[Pixman] [PATCH 01/11] mmx: add store function and use it in add_8888_8888

Sat Apr 14 19:02:12 PDT 2012

Wow, it's taken me a while to get back to this.

On Fri, Mar 16, 2012 at 1:06 PM, Søren Sandmann <sandmann at cs.au.dk> wrote:
> Most of this series look good, but a few comments:
>
> - Considering the fact that all the intrinsics are reimplemented in
>  inline assembly, do you actually need -march=loongson?

Yes. gcc won't generate some of the instructions without it.

> - Should the header file loongson-mmintrin.h be added to
>  libpixman_loongson_mmi_la_SOURCES? Otherwise it might not show up in
>  tarballs.

Yes, added.

> - It would be useful to have benchmark results in the commit log to be
>  sure that the MMI support is actually an improvement.
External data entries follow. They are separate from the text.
| compound | space group | functional | phonon free energy F_ph(298 K) [meV atom⁻¹] |
|---|---|---|---|
| BaRh2Ga9 | P6/mmm | ML-DFT-r2SCAN | -37 |
| SrGaAlS₄ | No. 125 | ML-DFT-r2SCAN | -1 |
| LuSiO₃ | No. 62 | ML-r2SCAN+U | 54 |
| Cu2MgIn2S5 | I-42d | ML-DFT-r2SCAN | -14 |
| MgZr2NiTe2O12 | P-1 | ML-DFT-r2SCAN | 48 |
| K₆In₂P₂Pt₉S₂₀ | No. 1 | ML-r2SCAN+rVV10 | -12 |
| SrCaFe4O8 | P-31m | ML-r2SCAN+U | 32 |
| K2LiCoH6 | R-3m | ML-DFT-r2SCAN | 112 |
| ordered Cs₁.₅Rb₀.₅TeO₄ | No. 164 | ML-DFT-r2SCAN | -15 |
| CaAl₂O₄ | No. 156 | ML-DFT-r2SCAN | 64 |
| ordered Hg₀.₂₅Cd₀.₇₅O | No. 65 | ML-DFT-r2SCAN | -10 |
| YInTeS | No. 160 | ML-r2SCAN+rVV10 | -55 |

Especially
>  cairo-trace runs since they are more realistic workloads than
>  lowlevel-blt.
>
> - It may be possible to do this:
>
>        if (is_equal (_mm_and_si64 (vsrc, MC (full_alpha)), MC (full_alpha)))
>
>  from mmx_combine_over_u() a bit more efficiently with an is_opaque()
>  function that did something like
>
>        _mm_cmpeq_pi8 (tmp, tmp);       /* always 0xffffffff */
>        return _mm_movemask_pi8 (_mm_cmpeq_pi8 (pixel, tmp)) & 0x40
>
>  Ie., check that just the 7th byte is 0xff.
>
> Regarding the optimizations of in_8_8, in_n_8_8, and add_8_8,

Good idea. I've made that change for !USE_LOONGSON_MMI since MMI's
pmovmask instruction doesn't actually write its result into an integer
register... Another example of how bad the instruction set is.

> - in_8_8 seems to be mostly a loss on iwMMX and not much of an
>  improvement on Loongson. I might believe that a more realistic
>  benchmark such as one of the cairo traces would show more of an
>  improvement, though.

Without MMI, the L1/L2/M lowlevel-blt-bench numbers are almost double
what they are with MMI, so this function needs some work anyway.

On top of that, I tried loading *dst earlier before the conditional
(like I accidentally did in the functions below) and it still hurt
performance on ARM, although less than with this patch. So, I guess
I'll drop the in_8_8 patch until I can figure out what's going on.

> - in_n_8_8: I don't understand this one. You replace a multiplication
>  with a branch, but (a) you don't avoid any memory references, which is
>  usually the point of these check-for-zero optimizations, and (b) you
>  only do it in the edge case and not the middle of the scanlines?

Not skipping the memory reference was a mistake, but ...

> - add_8_8: Here too you also only do the optimization in the edge
>  cases.

I can't (at least with lowlevel-blt-bench) measure any performance
improvements by doing the optimization in the middle of scanlines. I
suppose it's because the optimization would only skip a block of 4
pixels when all are all zero. That might be an uncommon case in a
synthetic benchmark like lowlevel-blt-bench. Another thing is that
you've got to wait until the src is loaded before you can know whether
you need to load dst, which potentially doubles the amount of time
you're waiting for memory.

I think because of the extra memory latency it might not be worth
doing the optimization.

On the other hand, as you can see it does help when doing the
optimization on the edge cases.

I'll plan to try to find some cairo traces that exercise the in_*
functions. I doesn't look like they are very important, since we don't
have NEON fast paths for them! :)

With the in_8_8 patch dropped and the other comments addressed, good to commit?